I don't know about you, but this doesn't really motivate me to write much. The latest task description:
Before we examine MOOCs in more detail, briefly consider if the MOOC approach could be adopted in your own area of education or training. Post your thoughts in your blog and then read and comment on your peers’ postings.Well... who am I writing it to? Who's going to read it? Is anyone actually going to see it before it rolls off the bottom of the monolithic, uncategorised course blog aggregator?
Looking at the writing style of many of my peers, I'm not the only one with these doubts. More than a few of the blog posts barely classify as prose, instead being little more than the writer's personal lecture notes.
This creates something of a death-spiral. Because some of the blog posts don't lend themselves to reading, people don't read them, and don't comment on them. This discourages them from viewing the blog aggregator, which means they don't see and don't comment on the genuinely readable posts, leading authors to become despondent about the lack of views, leading them to write without the expectation of gaining a readership, which leads to them not putting the effort in to make their posts readable, so people don't read them....
And yet, when we eventually tire of this and give up, the guys behind the MOOC don't view it as a pedagogical failure -- they shrug their shoulders and talk about learning choice and learner independence, and say that by leaving the course we're exercising those characteristics they want most to instill in us.
But I don't take courses to learn learner independence.
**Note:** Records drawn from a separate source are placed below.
Simulation summary

| compound | space group | system | functional | remark | result | observed |
|---|---|---|---|---|---|---|
| zircon-type TmVO<sub>4</sub> | - | - | PBE | - | volume per atom 13.4 Å^3/atom | volume 12.66 Å³/atom (diffraction) |
| 21R-SiC | - | +1.6% (10-10) biaxial strain, out-of-plane dimension fixed | GFN1-xTB (tight binding) | - | hole effective mass (harmonic mean over directions) 0.992 m_e | unstrained SiC (6H, P63mc): hole mass 1 m_e (single overall value) |
| AlBNAs | P-6m2, no. 187 | cell parameters taken from AlBNP | r2SCAN+rVV10 | - | calculated band gap 0.74 eV | - |
| NbMoS<sub>4</sub> | P-6m2, no. 187 | (0001) plane strained biaxially by +1% | PBE+D3(BJ) | - | DOS at the Fermi level 0.444 states/eV per atom; energy difference ΔE with respect to the unstrained lattice 2.848 meV/atom; mean biaxial stress (tension positive) 2.506 GPa | - |
| Sn<sub>4</sub>SSe<sub>3</sub> | P4/mmm, no. 123 | - | PBE | - | E<sub>f</sub> -0.42 eV atom⁻¹ | - |
| Sr<sub>2</sub>HfLaO<sub>6</sub> | Fm-3m, no. 225 | - | LDA | - | E<sub>f</sub> -3.21 eV atom⁻¹ | - |
| PdSi | Pmmn | - | PBEsol | - | E<sub>f</sub> -0.59 eV atom⁻¹ | PdSi (Pnma): formation enthalpy -54 kJ/mol, or -0.28 eV/atom |
| WMoS<sub>4</sub> | P-6m2, no. 187 | (0001) plane strained biaxially by -1.2% | PBEsol+SOC | - | hole effective mass (harmonic mean over directions) 0.727 m_e | - |
| YScAl<sub>2</sub>N<sub>4</sub> | Pmm2, no. 25 | - | PBEsol | - | calculated band gap 0.71 eV | - |
| InS | - | sheet, on the lattice of InSe | PBEsol | - | ionisation energy 6.15 eV | - |
| ZrSi<sub>5</sub>N<sub>8</sub> | F-43m, no. 216 | - | GFN1-xTB (tight binding) | - | volume per atom 9.6 Å^3/atom | - |
| SnSi<sub>5</sub>C<sub>6</sub> | C2, no. 5 | - | PBEsol | - | hole effective mass (harmonic mean over directions) 0.521 m_e | - |
| Nb2Ti2CN | Pm | - | PBE | - | near-Fermi-level density of states (DOS, window half-width ≈ 0.2 eV) 0.484 states/eV per atom | - |
| Ta3V3B8 | Cm | -2.4% biaxial strain in the (001) plane | r2SCAN | - | near-Fermi-level density of states (DOS, window half-width ≈ 0.4 eV) 0.326 states/eV per atom; energy difference ΔE with respect to the unstrained lattice 23.44 meV/atom; mean biaxial stress (tension positive) -16.88 GPa | - |
| HfMoN2 | P-6m2 | - | PBE | - | volume per atom 11.0 Å^3/atom | - |
| Sc<sub>7</sub>InN<sub>8</sub> | C2/m, no. 12 | under uniaxial strain of +2.25% in the [010] direction, other dimensions fixed | PET-OMAD-S (machine-learned potential) | - | energy difference ΔE with respect to the unstrained lattice 6.210 meV/atom; uniaxial tensile stress (negative in compression) 7.453 GPa | - |
| Zr<sub>4</sub>HfO<sub>10</sub> | Immm, no. 71 | - | r2SCAN | - | volume per atom 10.9 Å^3/atom | - |
| Zr4LiAlC2 | P-6m2 | - | PBE | - | near-Fermi-level density of states (DOS, window half-width ≈ 0.2 eV) 0.618 states/eV per atom | - |
| MgScSe2I | I-4m2 | at 6 GPa | PBEsol | - | volume per atom 25.7 Å^3/atom | - |
| CuNi2O3 | C2/m | - | r2SCAN | - | net magnetization 0.06 μ_B/atom | - |
| CrMoN<sub>2</sub> | P-3m1, no. 164 | - | PBE | doubtful | E<sub>f</sub> -0.45 eV atom⁻¹ | - |
| Pt<sub>6</sub>SbAs | I4mm, no. 107 | - | PBEsol | doubtful: it includes the strain energy of another functional's geometry | E<sub>f</sub> -0.11 eV atom⁻¹ | - |
| CuIn<sub>2</sub>O<sub>4</sub> | Fd-3m, no. 227 | - | PBEsol | - | volume per atom 12.6 Å^3/atom | CuIn2O4 (I4/mmm): volume 13.51 Å³/atom (diffraction) |
| MgCdZn<sub>2</sub>O<sub>4</sub> | Amm2, no. 38 | ε_[010] = -0.75%, uniaxial | PBE+D4 | - | calculated band gap 0.73 eV | - |
| LaLuY2O6 | P3m1 | -2.25% biaxial strain in the (0001) plane | PBE | - | volume per atom 13.9 Å^3/atom | - |
| NiAgAl<sub>2</sub> | R3m, no. 160 | (0001) plane strained biaxially by -1.5% | PBE | - | near-Fermi-level density of states (DOS, window half-width ≈ 0.2 eV) 0.475 states/eV per atom; ⟨v<sub>F</sub>⟩ 5.289 10⁵ m/s; mean biaxial stress (tension positive) -3.185 GPa | - |
| Au7Ag | Pmmm | +0.75% uniaxial strain along [001] | EAM (force field) | - | volume per atom 16.9 Å^3/atom | - |
| marcasite-type FeSe<sub>2</sub> | Pnnm, no. 58 | ε_[010] = -1.2%, uniaxial | PBE | doubtful | volume per atom 16.5 Å^3/atom | unstrained FeSe2 (Pnnm): volume 16.51 Å³/atom (148 K, diffraction) |
| ScCrO3 | R3c | spins alternating (10-10) planes | PBE | - | net magnetization 0.00 μ_B/atom | - |
| Mg<sub>3</sub>Be<sub>3</sub>Zn<sub>2</sub>S<sub>8</sub> | C2/m, no. 12 | - | PBE | - | hole effective mass (harmonic mean over directions) 0.801 m_e | - |
| Ga<sub>2</sub>AsBi | R3m, no. 160 | cell parameters taken from Ga<sub>2</sub>AsSb | PBE | - | calculated band gap 0.00 eV | - |
| RuFe<sub>2</sub>Pt | P4/mmm, no. 123 | ε_[110] = -0.8%, uniaxial | PBEsol | - | volume per atom 12.7 Å^3/atom | - |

I take courses to get expert guidance to aid me in the acquisition of new domain knowledge, because while I can operate adequately as an independent learner, expert guidance gets me there quicker.
4 comments:
Hi Niall,
Thanks for this post as it has shown me that I'm not alone in some of the reservations I'm having about MOOCs and in particular about MOOCs and language learning.
As an educator, I'm all for lifelong learning and everyone having a chance to learn and develop themselves, but there are some subject areas that really do need guidance and feedback and the assurance that such guidance and feedback is correct. This is my first experience of a MOOC so I'm trying to keep an open mind, but I share your thoughts regarding the suitability of a MOOC for language learning (for a host of reasons!).
Regards,
Sue
I suppose some people join a Mooc because they want to read and write blogs about the subject area being studied. People who don't want to do that are likely to be disappointed...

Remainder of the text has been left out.